Comment by marcan_42

4 years ago

It isn't, because otherwise it would be showing the ~same performance with and without sync commands, as I showed in the thread. There is a significant performance loss for every drive, but Apple's is way worse.

There is no real excuse for a single sector write to take ~20ms to flush to NAND, all the while the NAND controller is generating some 10MB/s of DRAM traffic. This is a dumb firmware design issue.

9 comments

marcan_42

supermatt 4 years ago

It may be interpreting it differently.
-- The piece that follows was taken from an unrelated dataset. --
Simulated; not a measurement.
{"formula": "C10H8CdN2O4S", "space_group": "P-42_1m", "property": "Seebeck coefficient against doping and temperature", "of": {"carriers": "holes"}, "method": {"name": "Boltzmann equation at a constant relaxation time, on HSE06's bands with spin–orbit coupling, as our own script fitted them to its levels and r²SCAN's", "program": "The DFT code and BoltzTraP2 26.3.1", "known_error": "In our only tests with gaps over 1 eV in r²SCAN, on three oxides and TiCoSb, whose gaps reach 2.2 eV, it fell short of all 14 measured coefficients, typically by a third."}, "notes": ["BoltzTraP2 interpolated the bands from 34 k-points that symmetry leaves distinct, and misses further points near the edges by about 1 meV.", "Each mass is that of one parabolic band with as many holes and the same conductivity or Seebeck coefficient.", "While one sign of carrier conducts, the coefficient depends on how the relaxation time changes with energy, and not on its length. The second set of values has scattering in proportion to the density of states, which in doped crystals missed measurements by more, nearly always falling short, and sometimes had the wrong sign.", "The highest power factor is sought among the dopings of 10¹⁷ to 10²¹ per cm³ that give the coefficient the carriers' own sign, and leave the Fermi level within 0.5 eV of the gap.", "Doping only moves the Fermi level in the static crystal's bands, which is crude at 10²¹ per cm³. Phonon drag and polarons are left out, and whether the crystal can be so doped or so heated isn't calculated.", "The remaining notes are on the crystal's structure and ground state.", "The gap in r²SCAN+rVV10 is typically 20 to 30% too narrow, by our tests."], "caution": "Some of these results are doubtful; see the notes after them.", "values": {"net_doping_per_cm3": [1e+18, 1e+19, 1e+20, 1e+21], "seebeck_coefficient_microvolt_per_K": {"300 K": [627, 428, 231, 60], "600 K": [695, 496, 299, 111], "900 K": [735, 537, 339, 146]}, "seebeck_coefficient_with_scattering_by_density_of_states_microvolt_per_K": {"300 K": [602, 404, 206, 14], "600 K": [663, 464, 266, 77], "900 K": [707, 508, 310, 119]}, "seebeck_coefficient_by_axis_microvolt_per_K": {"a": {"300 K": [627, 429, 231, 59], "600 K": [694, 496, 299, 111], "900 K": [735, 537, 339, 145]}, "c": {"300 K": [588, 391, 202, 113], "600 K": [704, 506, 312, 138], "900 K": [757, 559, 362, 173]}}, "conductivity_over_relaxation_time_1e18_per_ohm_m_s": {"300 K": [0.015, 0.15, 1.4, 9.9], "600 K": [0.01, 0.1, 0.99, 7.5], "900 K": [0.0072, 0.072, 0.71, 5.7]}, "conductivity_over_relaxation_time_by_axis_1e18_per_ohm_m_s": {"a": {"300 K": [0.022, 0.22, 2.1, 15], "600 K": [0.015, 0.15, 1.5, 11], "900 K": [0.011, 0.11, 1.1, 8.5]}, "c": {"300 K": [0.00018, 0.0017, 0.015, 0.1], "600 K": [0.00011, 0.0011, 0.011, 0.088], "900 K": [8.5e-05, 0.00085, 0.0083, 0.072]}}, "fermi_level_below_the_valence_band_top_eV": {"300 K": [-0.14, -0.08, -0.01, 0.1], "600 K": [-0.32, -0.2, -0.08, 0.07], "900 K": [-0.54, -0.36, -0.18, 0.03]}, "conductivity_mass_in_electron_masses": {"300 K": [1.9, 1.9, 2.0, 2.8], "600 K": [2.8, 2.8, 2.8, 3.8], "900 K": [3.9, 3.9, 4.0, 4.9]}, "seebeck_mass_in_electron_masses": {"300 K": [2.8, 2.8, 2.7, 2.0], "600 K": [2.4, 2.4, 2.3, 2.0], "900 K": [2.2, 2.2, 2.1, 1.9]}, "highest_power_factor_over_relaxation_time_1e10_W_per_m_K2_s": {"300 K": 8.2, "600 K": 12, "900 K": 13}, "doping_at_that_power_factor_per_cm3": {"300 K": 2e+20, "600 K": 4e+20, "900 K": 6e+20}, "seebeck_coefficient_at_that_power_factor_microvolt_per_K": {"300 K": 176, "600 K": 186, "900 K": 193}, "gap_of_these_bands_eV": 3.4}, "structure": {"cell": {"a": 6.857, "c": 11.794}, "sites": [["N", "2c", 0, 0.5, 0.155], ["N", "2c", 0, 0.5, 0.7564], ["H", "4e", 0.2127, 0.7127, 0.164], ["H", "4e", 0.2115, 0.7115, 0.7493], ["H", "4e", 0.2228, 0.7228, 0.3711], ["H", "4e", 0.2224, 0.7224, 0.5397], ["Cd", "2c", 0, 0.5, 0.9592], ["C", "2c", 0, 0.5, 0.3929], ["C", "2c", 0, 0.5, 0.5185], ["C", "4e", 0.1186, 0.6186, 0.2132], ["C", "4e", 0.1183, 0.6183, 0.6985], ["C", "4e", 0.1227, 0.6227, 0.3305], ["C", "4e", 0.1228, 0.6228, 0.5809], ["O", "8f", 0.0166, 0.8268, 0.9256], ["S", "2a", 0, 0, 0]], "relaxed_in": "r²SCAN+rVV10", "starting_structure": "a measured one from the Crystallography Open Database"}, "ground_state": {"method": "r²SCAN+rVV10", "program": "dft", "energy_above_hull_meV_per_atom": 237, "magnetic_order": "none"}, "notes_on_the_results": {"notes": ["The bands are r²SCAN's, corrected by a fit to HSE06's own levels at 34 k-points. Near the edges the fit misses a point that is left out of it by about 1 meV, on average.", "The bands have a gap of 3.40 eV, against a gap of 2.23 eV in r²SCAN with spin–orbit coupling.", "Within 0.3 eV of their top, the valence bands have maxima at A (one valley, shared by 2 bands) and at Γ (one valley, in one spin–orbit branch, 0.21 eV lower). Valleys with a barrier of under 15 meV between them count as one. Where the coupling parts the spins, a valley that is named for a point may lie beside it.", "The values without an axis are for grains of all orientations side by side. It can conduct under 5% as well along c as it does at best, so the coefficient there is of little use."]}, "run_times": {"this_property": ["r²SCAN single point (52 atoms, 16 k-points): 25 s on 4 vCPUs (AMD EPYC).", "r²SCAN single point (52 atoms, 64 k-points): 18 s on 16 vCPUs (AMD EPYC).", "r²SCAN single point with band energies, 3 runs (52 atoms, 16 k-points): from 14 s (bands at 9 k-points) to 23 s (bands at 34 k-points) on 16 vCPUs (AMD EPYC), summing to 55 s.", "r²SCAN+SOC single point with band energies, 3 runs (52 atoms, 16 k-points): from 35 s (bands at 4 k-points) to 2.0 min (bands at 43 k-points) on 16 vCPUs (Intel Xeon), summing to 3.7 min.", "Gaussian-process model of a hybrid's correction to the bands, 3 runs: 1 to 2 s each on 4 vCPUs (AMD EPYC), summing to 5 s.", "HSE06+SOC single point with band energies, 4 runs (52 atoms, 8 k-points, light settings): from 4.5 min to 5.9 min (both of those: bands at 6 k-points) on 32 vCPUs (Intel Xeon), summing to 21 min.", "BoltzTraP2, band interpolation and Boltzmann transport (52 atoms, 18 bands, 34 irreducible k-points): 3 s on 4 vCPUs (AMD EPYC).", "BoltzTraP2, band interpolation and search for valleys (52 atoms, 18 bands, 34 irreducible k-points): 2 s on 4 vCPUs (AMD EPYC).", "Together these used 12 vCPU-hours."]}}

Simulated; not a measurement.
{"formula": "C4H6O6Zn", "space_group": "P2_1/c", "property": "Seebeck coefficient against doping and temperature", "of": {"carriers": "electrons"}, "method": {"name": "Boltzmann equation at a constant relaxation time, on r²SCAN's bands with spin–orbit coupling and without rVV10", "program": "The DFT code and BoltzTraP2 26.3.1", "known_error": "In our only tests with gaps over 1 eV in r²SCAN, on three oxides and TiCoSb, whose gaps reach 2.2 eV, it fell short of all 14 measured coefficients, typically by a third."}, "notes": ["BoltzTraP2 interpolated the bands from 176 k-points that symmetry leaves distinct, and misses further points near the edges by about 1 meV.", "Each mass is that of one parabolic band with as many electrons and the same conductivity or Seebeck coefficient.", "While one sign of carrier conducts, the coefficient depends on how the relaxation time changes with energy, and not on its length. The second set of values has scattering in proportion to the density of states, which in doped crystals missed measurements by more, nearly always falling short, and sometimes had the wrong sign.", "The highest power factor is sought among the dopings of 10¹⁷ to 10²¹ per cm³ that give the coefficient the carriers' own sign, and leave the Fermi level within 0.5 eV of the gap.", "Doping only moves the Fermi level in the static crystal's bands, which is crude at 10²¹ per cm³. Phonon drag and polarons are left out, and whether the crystal can be so doped or so heated isn't calculated.", "The remaining notes are on the crystal's structure and ground state.", "The gap in r²SCAN+rVV10 is typically 20 to 30% too narrow, by our tests."], "caution": "Some of these results are doubtful; see the notes after them.", "values": {"net_doping_per_cm3": [1e+18, 1e+19, 1e+20, 1e+21], "seebeck_coefficient_microvolt_per_K": {"300 K": [-705, -507, -308, -104], "600 K": [-741, -542, -343, -137], "900 K": [-757, -558, -359, -152]}, "seebeck_coefficient_with_scattering_by_density_of_states_microvolt_per_K": {"300 K": [-723, -525, -327, -132], "600 K": [-766, -568, -368, -161], "900 K": [-776, -578, -379, -170]}, "seebeck_coefficient_by_axis_microvolt_per_K": {"best conducting": {"300 K": [-709, -510, -311, -107], "600 K": [-744, -545, -346, -139], "900 K": [-758, -560, -360, -153]}, "second": {"300 K": [-649, -450, -250, -33], "600 K": [-681, -482, -282, -70], "900 K": [-704, -505, -306, -100]}, "third": {"300 K": [-672, -473, -272, -46], "600 K": [-692, -494, -293, -78], "900 K": [-713, -514, -315, -109]}}, "conductivity_over_relaxation_time_1e18_per_ohm_m_s": {"300 K": [0.01, 0.1, 1.0, 9.4], "600 K": [0.0091, 0.091, 0.91, 8.5], "900 K": [0.0082, 0.082, 0.82, 7.7]}, "conductivity_over_relaxation_time_by_axis_1e18_per_ohm_m_s": {"best conducting": {"300 K": [0.028, 0.28, 2.8, 27], "600 K": [0.026, 0.26, 2.6, 25], "900 K": [0.024, 0.24, 2.4, 22]}, "second": {"300 K": [0.0017, 0.017, 0.17, 0.94], "600 K": [0.00097, 0.0097, 0.093, 0.62], "900 K": [0.00067, 0.0067, 0.065, 0.47]}, "third": {"300 K": [0.00026, 0.0026, 0.026, 0.18], "600 K": [0.00017, 0.0017, 0.016, 0.12], "900 K": [0.00012, 0.0012, 0.012, 0.089]}}, "fermi_level_above_the_conduction_band_bottom_eV": {"300 K": [-0.16, -0.1, -0.04, 0.04], "600 K": [-0.36, -0.24, -0.12, 0.03], "900 K": [-0.56, -0.38, -0.2, 0.0]}, "conductivity_mass_in_electron_masses": {"300 K": [2.8, 2.8, 2.8, 3.0], "600 K": [3.1, 3.1, 3.1, 3.3], "900 K": [3.4, 3.4, 3.4, 3.7]}, "seebeck_mass_in_electron_masses": {"300 K": [5.2, 5.1, 5.0, 3.8], "600 K": [3.4, 3.4, 3.3, 2.7], "900 K": [2.6, 2.6, 2.5, 2.1]}, "highest_power_factor_over_relaxation_time_1e10_W_per_m_K2_s": {"300 K": 14, "600 K": 18, "900 K": 19}, "doping_at_that_power_factor_per_cm3": {"300 K": 4e+20, "600 K": 6e+20, "900 K": 7e+20}, "seebeck_coefficient_at_that_power_factor_microvolt_per_K": {"300 K": -183, "600 K": -190, "900 K": -192}, "gap_of_these_bands_eV": 3.21}, "structure": {"cell": {"a": 3.319, "b": 10.155, "c": 8.812, "beta": 95.94}, "sites": [["Zn", "2a", 0, 0, 0], ["H", "4e", 0.1684, 0.1308, 0.5645], ["H", "4e", 0.4478, 0.2084, 0.9231], ["H", "4e", 0.5248, 0.6773, 0.3923], ["C", "4e", 0.0854, 0.0558, 0.4794], ["C", "4e", 0.1627, 0.0804, 0.3191], ["O", "4e", 0.0524, 0.5084, 0.7234], ["O", "4e", 0.335, 0.1869, 0.288], ["O", "4e", 0.502, 0.1396, 0.0051]], "relaxed_in": "r²SCAN+rVV10", "starting_structure": "a measured one from the Crystallography Open Database"}, "ground_state": {"method": "r²SCAN+rVV10", "program": "dft", "energy_above_hull_meV_per_atom": 121, "magnetic_order": "none"}, "notes_on_the_results": {"notes": ["The bands have a gap of 3.21 eV, against a gap of 3.21 eV without spin–orbit coupling.", "Within 0.3 eV of their bottom, the conduction bands have minima at the zone-boundary point k = (0, 0, 0.5) (one valley, shared by 2 bands). Here k is in the reciprocal axes of the conventional cell. Valleys with a barrier of under 15 meV between them count as one.", "The values without an axis are for grains of all orientations side by side. In so low a symmetry the axes are the conductivity's principal ones, which are found anew at each doping and temperature. It can conduct under 5% as well along the second and along the third as it does at best, so the coefficient there is of little use."]}, "run_times": {"this_property": ["r²SCAN single point (34 atoms, 40 k-points): 14 s on 4 vCPUs (AMD EPYC).", "r²SCAN single point (34 atoms, 132 k-points): 10 s on 16 vCPUs (AMD EPYC).", "r²SCAN single point with band energies, 3 runs (34 atoms, 40 k-points): from 9 s (bands at 46 k-points) to 12 s (bands at 30 k-points) on 16 vCPUs (AMD EPYC), summing to 31 s.", "r²SCAN+SOC single point with band energies, 2 runs (34 atoms, 40 k-points): 25 s (bands at 46 k-points) and 79 s (bands at 166 k-points) on 16 vCPUs (AMD EPYC).", "BoltzTraP2, band interpolation and Boltzmann transport (34 atoms, 16 bands, 176 irreducible k-points): 5 s on 4 vCPUs (Intel Xeon).", "BoltzTraP2, band interpolation and search for valleys (34 atoms, 16 bands, 176 irreducible k-points): 3 s on 4 vCPUs (Intel Xeon).", "Together these used 40 vCPU-minutes."]}}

You arent comparing apples to apples, quite literally.

Why not compare macOS and linux on approved x86 mac hardware. i.e. fusion drive or whatever.
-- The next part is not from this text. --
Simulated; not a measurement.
{"formula": "Bi3NbO7", "space_group": "P-1", "property": "relaxed structure and formation energy", "method": {"name": "r²SCAN", "program": "dft", "known_error": "On oxides and halides in our tests, it missed measured formation enthalpies by 0.07 eV per atom and volumes by 1% on average. Its competing phases and elements may have used any of our builds. Put on one zero, their energies agreed within 0.13 meV per atom in nine of ten, but about one magnetic run in fifty ended in another state."}, "notes": ["A learned potential took the relaxation's first steps, and DFT finished it. No distortion of lower symmetry was looked for, except any that an order of spins or orbitals brings, so the crystal may be unstable against one.", "The values with spin–orbit coupling rest on a further run, with no atom moved. All the others leave it out. In our tests on four compounds of Pb, formation energies lay 0.12 eV per atom below measured enthalpies on average without the coupling, and 0.03 below with it.", "The hull is built from a list of measured and predicted phases of these elements, in the same method. Most of those were relaxed by a learned potential and then loosely by DFT, which in a few left the potential's cell as it was.", "In our tests the cohesive energies of 22 transition metals missed by 0.4 eV per atom on average, and a compound carries its elements' errors in proportion.", "Without spin–orbit coupling, which lowers free atoms of Tl, Pb, Bi and Po, the cohesive energy is too high.", "A label such as Bi1 counts that element's sites, in the structure's order.", "The formation energy is relative to rhombohedral Bi, bcc Nb and O₂ molecules.", "With spin–orbit coupling a gap in r²SCAN is usually too narrow, so it needn't be nearer the real one than the gap without."], "values": {"formation_energy_eV_per_atom": -1.846, "energy_above_hull_meV_per_atom": 0, "cohesive_energy_eV_per_atom": 4.86, "band_gap_eV": 2.77, "gap_is_direct": false, "least_direct_gap_eV": 3.01, "density_g_per_cm3": 8.43, "volume_Å3_per_atom": 14.9, "magnetic_order": "none", "formation_energy_with_spin_orbit_eV_per_atom": -1.72, "band_gap_with_spin_orbit_eV": 2.51, "least_direct_gap_with_spin_orbit_eV": 2.64, "dimensions_of_bonding": 3, "is_polar": false, "nearest_neighbours_Å": {"Nb–O": 1.95, "Bi–O": 2.14}, "neighbours": {"Bi1": "7 O (3 at 2.16 to 2.18 and 4 at 2.59 to 3.01 Å)", "Bi2": "6 O at 2.14 to 2.68 Å", "Bi3": "7 O at 2.16 to 2.81 Å", "Nb1 and Nb2": "6 O at 1.95 to 2.03 Å [NbO₆ octahedron, angles 86 to 94°]", "O1": "2 Nb at 2.02 and 2.03 Å (141° apart) and 2 Bi at 2.57 and 2.81 Å", "O2 and O5": "1 Nb at 1.98 to 1.99 Å and 2 Bi (1 at 2.16 and 1 at 2.54 to 2.60 Å)", "O3 and O4": "1 Nb at 1.95 to 2.00 Å and 3 Bi (1 at 2.16 to 2.18 and 2 at 2.68 to 3.01 Å)", "O6": "4 Bi at 2.18 to 2.59 Å", "O7": "4 Bi (3 at 2.14 to 2.30 and 1 at 2.68 Å)"}, "shortest_distances_of_other_pairs_Å": {"Bi–Bi": 3.55, "Bi–Nb": 3.65, "Nb–Nb": 3.82}, "lowest_mixture_of_other_formulas": [{"formula": "Bi4Nb2O11", "space_group": "P-1", "share_of_atoms": 0.773, "formation_energy_eV_per_atom": -2.01, "structure_is_by_analogy": true}, {"formula": "Bi2O3", "space_group": "P2_1/c", "share_of_atoms": 0.227, "formation_energy_eV_per_atom": -1.284, "structure_is_from": "the Materials Project"}], "energy_above_that_mixture_meV_per_atom": -2}, "structure": {"cell": {"a": 6.657, "b": 6.966, "c": 7.64, "alpha": 73.15, "beta": 88.9, "gamma": 75.6}, "sites": [["Bi", "2i", 0.2599, 0.4884, 0.3805], ["Bi", "2i", 0.2657, 0.5389, 0.8719], ["Bi", "2i", 0.4841, 0.0148, 0.7569], ["Nb", "1a", 0, 0, 0], ["Nb", "1b", 0, 0, 0.5], ["O", "2i", 0.0924, 0.9295, 0.7684], ["O", "2i", 0.1036, 0.6978, 0.1264], ["O", "2i", 0.0972, 0.697, 0.5278], ["O", "2i", 0.2752, 0.0392, 0.4337], ["O", "2i", 0.2753, 0.0501, 0.0331], ["O", "2i", 0.4736, 0.3819, 0.689], ["O", "2i", 0.4725, 0.3343, 0.1292]], "relaxed_in": "r²SCAN", "before_relaxation": {"source": "a guess, made by putting other elements into another crystal's structure, and relaxing or resizing it with learned potentials", "space_group": "P-1", "cell": {"a": 6.654, "b": 6.97, "c": 7.628, "alpha": 73.26, "beta": 88.95, "gamma": 76.06}, "sites": [["Bi", "2i", 0.2608, 0.4913, 0.3785], ["Bi", "2i", 0.2648, 0.535, 0.8721], ["Bi", "2i", 0.4838, 0.0125, 0.7562], ["Nb", "1a", 0, 0, 0], ["Nb", "1b", 0, 0, 0.5], ["O", "2i", 0.0885, 0.936, 0.7668], ["O", "2i", 0.1063, 0.6973, 0.1223], ["O", "2i", 0.1059, 0.6974, 0.5314], ["O", "2i", 0.2738, 0.0464, 0.4346], ["O", "2i", 0.2761, 0.0509, 0.0314], ["O", "2i", 0.4733, 0.3776, 0.689], ["O", "2i", 0.4737, 0.3356, 0.13]]}}, "notes_on_the_results": {"notes": ["Through its 7 O, Bi1 shares edges with 7 Bi and 1 Nb, and corners with 2 Bi and 2 Nb. Through its 6 O, Bi2 shares edges with 5 Bi and 2 Nb, and corners with 3 Bi (Bi–O–Bi 93 to 124°). Through its 7 O, Bi3 shares edges with 5 Bi and 2 Nb, and corners with 3 Bi and 2 Nb. Through its 6 O, Nb1 shares edges with 4 Bi, and corners with 4 Bi and 2 Nb (Nb–O–Nb 141°). Through its 6 O, Nb2 shares edges with 6 Bi, and corners with 4 Bi and 2 Nb (Nb–O–Nb 141°).", "Another structure of this formula, one from Alexandria in space group C222_1, lies 17 meV per atom above the crystal.", "The relaxed crystal is itself among the listed phases, one built by analogy with a form of Sm₃NbO₇.", "No moments survive from a start with parallel spins.", "The band gap is indirect, from the zone-boundary point k = (0.5, 0.5, 0) to a point near k = (0.29, 0.09, −0.41). The least direct gap lies at a point near k = (0.55, 0.4, 0.1). Here k is in the reciprocal axes of the conventional cell.", "Without spin–orbit coupling, a wide gap in r²SCAN of an oxide of Bi is typically within about 10% of the measured edge of absorption."]}, "run_times": {"relaxation_and_ground_state": ["The learned potential PET-MAD, first guess at the structure, which DFT may not use (22 atoms): 14 s on 4 vCPUs (AMD EPYC).", "r²SCAN single point, 2 runs (22 atoms): 8 s (36 k-points, spin-polarised) and 13 s (120 k-points) on 16 vCPUs (AMD EPYC).", "r²SCAN single point (22 atoms, 18 k-points): 10 s on 4 vCPUs (AMD EPYC).", "r²SCAN relaxation (22 atoms, 36 k-points, 9 steps): 15 s on 16 vCPUs (AMD EPYC).", "r²SCAN single point with band energies, 4 runs (22 atoms, 36 k-points): from 7 s (bands at 15 k-points) to 21 s (bands at 141 k-points) on 16 vCPUs (AMD EPYC), summing to 52 s.", "r²SCAN+SOC single point with band energies, 2 runs (22 atoms, 18 k-points): 17 s (with a search for the band edges over many further k-points) and 20 s (bands at 14 k-points) on 16 vCPUs (AMD EPYC).", "Together these used 35 vCPU-minutes."]}}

Also, as suggested - try F_BARRIERFSYNC, which flushes anything before the barrier (used for WAL IIRC).

marcan_42 4 years ago
This affects T2 Macs too, which use the same NVMe controller design as M1 Macs.
We've looked at NVMe command traces from running macOS under a transparent hypervisor. We've issued NVMe commands outside of Linux from a bare-metal environment. The 20ms flush penalty is there for Apple's NVMe implementation. It's not some OS thing. And other drives don't have it. And I checked and Apple's NVMe controller is doing 10MB/s of DRAM memory traffic when issued flushes, for some reason (yes, we can get those stats). And we know macOS does not properly flush with just fsync() because it actively loses data on hard shutdowns. We've been fighting this issue for a while now, it's just that it only just hit us yesterday/today that there is no magic in macOS - it just doesn't flush, and doesn't guarantee data persistence, on fsync().
- supermatt 4 years ago
  
  Ive just been scanning through linux kernel code (inc ext4). Are you sure that its not issuing a PREFLUSH? What are your barrier options on the mount? I think you will find these are going to be more like F_BARRIERFSYNC.
  I couldnt find much info about it - but the official docs are here: https://kernel.org/doc/html/v5.17-rc3/block/writeback_cache_...
  
  5 replies →
throwawaylinux 4 years ago

It seems to be pretty apples to apples, they're running the same benchmark using equivalent data storage APIs on both systems. What are you thinking might be different? The Linux+WD drive isn't making the data durable? Or that OSX does something stupid which could be the cause of the slowdown rather than the drive? Both seem implausible.